Task brief — According to the text on Kruskal's Algorithm, how many edges does a spanning tree have when N is the number of vertices?

+++ Excerpt

Kruskal's Algorithm
Now that we've discussed Prim's Algorithm, we are going to discuss a second approach for solving the same problem. This approach is also a greedy algorithm.Although the implementation is a bit more complex, the basic algorithm is very straight-forward. We simple attempt to add each edge from the original graph to the minimum spanning tree, beginning with the lowest-weight edge and finishing with the greatest-weight edge. We add the edge if it doesn't cause a cycle and passs it up, if it does. We continue to add edges, until we've added N-1 edges, where N is the number of verticies. Remember, spanning trees have exactly N-1 edges -- never more, never less.
This works for more-or-less the same reason that Prim's Algorithm works. We need to add n-1 edges to the graph. Adding the smallest n-1 legal edges to the graph is guaranteed to give us the spanning tree with the least aggregate weight. Since we don't add an edge if it creates a cycle, we know we'll have a tree. Since we add exactly n-1 edges, we know that it will be a spanning tree -- one less and it would be disjoint trees, one more and it would be a more general graph with a cycle. And, since we add the smallest such edges, we know it has the lowest total weight. And, it all works out, because it is never the case that adding a more costly edge earlier would prevent a cycle allowing the addition of super-cheap edges later.

++++++
+++ Data supplied

DFT results

hydroxylated α-Al2O3(0001) surface with 15.3 bridging OH groups per nm², loss peak (mostly the O-H stretch of OH bonded to two Al; the lower in wavenumber of 2 such) in the infrared difference spectrum (after less before, reacting groups only, field normal to the surface, 20 cm-1 line width) of the step O-H* + Hf(OMe)4 → O-Hf(OMe)3* + MeOH, 1.4 nm² surface cell | r2SCAN+rVV10 (remark: such values missed their lab check in r2SCAN+rVV10; the product may have lower forms) | harmonic frequency: 3806 cm^-1
gas-phase reaction Si(CH3)3(N(C(CH3)(NCH3))(CH3)) → Si(CH2)(CH3)(N(C(CH3)(NCH3))(CH3)) + CH4 | optB88-vdW//PBE0-D3(BJ) (remark: not checked against measurements) | reaction enthalpy at 298 K: 156.3 kJ/mol
gaseous Rh(allyl)3 | ωB97M-V//PBE0-D3(BJ) | ground-state spin multiplicity: 1
OH-terminated β-Ga2O3(010) with 5.8 terminal and 5.8 bridging hydroxyls per nm², surface O atom (bonded to 3 Ga; 1.9 Å below the surface's top heavy atom; one of 4 alike) | PBEsol ΔSCF on r2SCAN+rVV10 geometries (remark: its lab check passed, but had no case like this) | O 1s core-electron binding energy (CEBE) relative to vacuum after calibration to a single measured line: 535.73 eV | ΔE_B(O 1s) relative to the substrate line: -0.04 eV
antimony adatom on a single layer of InSe in vacuum, with no substrate | r2SCAN+rVV10 (remark: the same atoms are lower as another defect; such values missed their lab check) | transition level ε(0/-1) measured from the VBM: 1.34 eV | transition level ε(0/-1) measured down from the CBM: 0.74 eV | CTL (0/-1) w.r.t. vacuum: -4.93 eV
gaseous Si(NMe2)3(OPh) | PBE0-D3(BJ) | d_Si-N (central atom-ligand bond): 1.708 Å | d_Si-O (central atom-ligand bond): 1.666 Å | intrinsic atomic orbital partial charge on the central silicon: 1.57 e | q_Bader(Si), central atom: 3.18 e
proton dissociation step [Co(H2PO4)(H2O)5]^2+ <=> [Co(HPO4)(H2O)5]^+ + H^+ in water, ligand, in any protonation state: phosphate | r2SCAN-D4/SMD//B3LYP-D4 with no outer waters and a literature proton hydration energy (remark: the same calculation in ωB97M-V/SMD missed its lab check; the method's mean absolute error on like measurements is 4.0 log units) | negative base-10 logarithm of the acid dissociation constant at 25 °C: -2.8
suspended 4-cation-layer-thick TiO2 membrane cut parallel to the (101) plane of anatase (I41/amd), (2×1) surface cell of 39 Å², 1 NH3 adsorbed per side | r2SCAN+rVV10 | reaction energy per NH3 taken up by the bare film (negative if exothermic): -1.200 eV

Computed values

Calculations on CuSc3O6 [Cmmm] with r2SCAN yield a cell volume per atom of 11.4 Å3/atom.
Calculations on tungstenite (tungsten disulfide) [P6₃/mmc] with r²SCAN+rVV10 yield a cell volume per atom of 18.1 Å3/atom. Measurements on it find a volume of 17.68 Å³/atom (diffraction).
With r2SCAN, we obtain for Y₈MnFe₃Sc₃AlO₂₄ [Cc] a cell volume per atom of 11.5 Å3/atom.
Calculations on Na₂PtZrO₅ [Pnma] with r2SCAN yield a cell volume per atom of 12.1 Å3/atom.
Computed values

1. Sn3Co4MnTi3Sb (P-43m, No. 215), double counting: fixed, bands: r2scan, kelvin: 600: r²SCAN+DMFT at 600 K with a fixed double counting, paramagnetic, with an assumed rate for phonons (remark: with mostly assumed scattering) DMFT-calculated specific electrical resistance at 600 K 343 micro-ohm cm, DFT+DMFT thermopower S(600 K) 50 uV/K
2. TaFe2Si (Fm-3m, No. 225), double counting: fixed, bands: r2scan, kelvin: 600: r²SCAN+DMFT at 600 K with a fixed double counting, paramagnetic, with an assumed rate for phonons DMFT-calculated specific electrical resistance at 600 K 257 micro-ohm cm
3. Fe7Te6 (Cmm2, No. 35), double counting: fixed, bands: r2scan, kelvin: 600: r²SCAN+DMFT at 600 K with a fixed double counting, paramagnetic, with an assumed rate for phonons DMFT-calculated specific electrical resistance at 600 K 406 micro-ohm cm, Seebeck coefficient S of the paramagnetic phase at T = 600 K from DMFT -14 uV/K
4. Sr2NiRh3O8 (R-3m), double counting: following, bands: r2scan, kelvin: 600: r²SCAN+DMFT at 600 K, paramagnetic, with an assumed rate for phonons (remark: with mostly assumed scattering) DMFT-calculated specific electrical resistance at 600 K 1253 micro-ohm cm, DFT+DMFT thermopower S(600 K) 55 uV/K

{"formula": "TlZnPO4", "sg": "P21", "xc": "r2SCAN", "volume [Å³/atom]": 15.0}
{"formula": "CsFeCrO4", "sg": "P31c", "xc": "PBE", "volume [Å³/atom]": 18.8}
{"formula": "vacancy-ordered double perovskite Cs2HfBr6", "xc": "r2SCAN+rVV10", "volume [Å³/atom]": 34.7}
{"formula": "Ba2MnCl6", "sg": "Fm-3m", "xc": "PBE", "volume [Å³/atom]": 26.4}
{"formula": "Y2BiO3Br3", "sg": "P21/m", "xc": "r2SCAN+rVV10", "volume [Å³/atom]": 20.4}
{"formula": "NpSiO4", "sg": "I4_1/amd", "xc": "PBE", "volume [Å³/atom]": 12.9}
{"formula": "Sc2Sb", "sg": "P4/nmm", "lab value": "volume = 23.09 Å³/atom (293 K, diffraction)", "xc": "PBE", "volume [Å³/atom]": 23.4}
{"formula": "NaInSn2Sb4", "sg": "I-4", "xc": "r2SCAN", "volume [Å³/atom]": 36.6}
{"formula": "Mn3Ni4Al", "sg": "R-3m", "xc": "r2SCAN", "volume [Å³/atom]": 12.2}
{"formula": "LiZr2N3", "sg": "C2/m", "xc": "r2SCAN", "volume [Å³/atom]": 11.8}
{"formula": "Na3VO4", "sg": "R3m", "xc": "r2SCAN+rVV10", "volume [Å³/atom]": 12.3}
{"formula": "Fe4AsSe7", "sg": "R3", "xc": "r2SCAN", "volume [Å³/atom]": 16.2}
{"formula": "VBrCl", "sg": "Pbcm", "xc": "r2SCAN+U+rVV10", "volume [Å³/atom]": 23.5}
{"formula": "PaNiAsN", "sg": "P4/nmm", "xc": "r2SCAN", "volume [Å³/atom]": 15.2}
{"formula": "Li2ZrAs2", "sg": "P-3m1", "xc": "r2SCAN", "volume [Å³/atom]": 18.6}
{"formula": "BaTiS3", "sg": "Cc", "lab value": "BaTiS3 (P63/mmc): volume = 22.92 Å³/atom (diffraction)", "xc": "r2SCAN+rVV10", "volume [Å³/atom]": 22.9}
{"formula": "NaInPb2", "sg": "P4/mmm", "xc": "r2SCAN", "volume [Å³/atom]": 27.9}
{"formula": "Cs2SnO3", "sg": "Cmcm", "xc": "r2SCAN", "volume [Å³/atom]": 21.4}
{"formula": "B6P", "sg": "R-3m", "xc": "PBE", "volume [Å³/atom]": 8.8}
{"formula": "K2AgBi", "sg": "P6_3/mmc", "lab value": "K2AgBi (C2221): volume = 35.01 Å³/atom (diffraction)", "xc": "r2SCAN+rVV10", "volume [Å³/atom]": 33.5}
{"formula": "CsTi2BrCl4", "sg": "Cmmm", "xc": "r2SCAN+U+rVV10", "volume [Å³/atom]": 27.8}
{"formula": "B2C", "sg": "P4/mmm", "xc": "r2SCAN", "volume [Å³/atom]": 10.2}
{"formula": "Na3MoF6", "sg": "Fm-3m", "xc": "r2SCAN+U", "volume [Å³/atom]": 14.7}
{"formula": "Na3RhH4", "sg": "Cmcm", "xc": "r2SCAN", "volume [Å³/atom]": 13.3}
According to PBEsol on HSE06 geometries, a Mn interstitial defect (Mn_i) in diamond cubic Si (charge +2, spin 5/2, about Td symmetry, nucleus: Si with 4 Si at 2.35 Å, 4.82 Å from the atom with the most spin, mean of 4 alike) (remark: the isotropic part lacks core polarization) has an isotropic ²⁹Si hyperfine coupling a of -1.12 MHz and an axial ²⁹Si hyperfine coupling b (A∥ = a + 2b) of -0.78 MHz.

At the r2SCAN on HSE06 geometries level, an O–F defect pair (O_C–F_i) in 4H-SiC (4H polytype, charge 0, spin 1/2, on the quasi-cubic site of C, about Cs symmetry, nucleus: Si with 4 C at 1.87 to 1.89 Å, 2.73 Å from the atom with the most spin, mean of 2 alike) (remark: the isotropic part lacks core polarization) shows an isotropic ²⁹Si hyperfine coupling a of -6.84 MHz and an axial ²⁹Si hyperfine coupling b (A∥ = a + 2b) of -1.81 MHz.

According to HSE06, B on Si's site next to N on O's site in α-quartz SiO2 [P3221] (charge +1, spin 1/2, about C1 symmetry, nucleus: Si with 3 O at 1.59 to 1.60 Å and 1 N at 1.89 Å, 1.89 Å from the atom with the most spin) (remark: the isotropic part lacks core polarization) has an isotropic ²⁹Si hyperfine coupling a of 25.6 MHz and an axial ²⁹Si hyperfine coupling b (A∥ = a + 2b) of 0.68 MHz.

At the PBEsol on HSE06 geometries level, a Si–vacancy defect pair (SiN–VN) in β-Si3N4 [P63/m] (charge +1, spin 1/2, on the N site with 3 Si at a mean 1.73 Å and the N site with 3 Si at a mean 1.74 Å, about C1 symmetry, nucleus: Si with 4 N at 1.72 to 1.73 Å, 2.9 Å from the atom with the most spin) (remark: the isotropic part lacks core polarization) shows an isotropic ²⁹Si hyperfine coupling a of -25.8 MHz and an axial ²⁹Si hyperfine coupling b (A∥ = a + 2b) of -2.10 MHz.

formula; case; functional; remark; result
gas-phase reaction Al(N(CH3)2)2(CH3O) → Al(N(CH3)2)2 + CH3O; -; a collision-limit estimate on r²SCAN-D4//PBE0-D3(BJ) with Lindemann falloff; not checked against measurements; log10 of an upper bound on the rate constant in s⁻¹ (300 °C, in 100 Pa of N2) -21.9
aminated monoclinic HfO2(001), with 3.8 bridging NH2 and 3.8 bridging OH per nm²; etch step *Hf + *OH + HCl(g) + H2O(g) → *Hf-Cl + H2O(g) + H2O(g) (HCl turning OH into H2O, with H2O as the proton's relay), 1.06 nm² cell; rev-vdW-DF2//r²SCAN+rVV10; "not checked against measurements; a barrierless path may exist; other bonds change too; the surface is metastable, as it has a lower form"; "reverse barrier (from the adsorbed products) 0.93 eV; overall barrier (largest rise from any state to a later one, desorption included) 2.35 eV"
loss of one O atom from adsorbed CO₂ to the surface, forming CO* and O*, on Si-terminated CoSi₂(111); -; r²SCAN+rVV10//rev-vdW-DF2; "the same calculation in rev-vdW-DF2 missed its lab check; the barrier may be too low, as DFT didn't follow the whole path"; "activation barrier from the adsorbed reactant 0.94 eV; energy of the transition state relative to the gas-phase reactant 0.03 eV"
Si–N bond cleavage in Si(OSiH₃)₃-NHSiH₃ (silicon oxynitride cluster model) by H2O in aqueous solution; in neat water with 3 additional explicit waters, associative route; LC-ωPBE-D3(BJ)/SMD//B3LYP-D4; "this method missed its lab check; the change with temperature is unreliable; ωB97M-V's Si-N barriers are far below those from measured etch rates"; "log10 of the Eyring rate per bond in s⁻¹ (80 °C, in pure water) -0.3; log10 of the Eyring rate per bond in s⁻¹ (160 °C, in pure water) 0.1"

++++++

Expected answer — Exactly N-1 edges.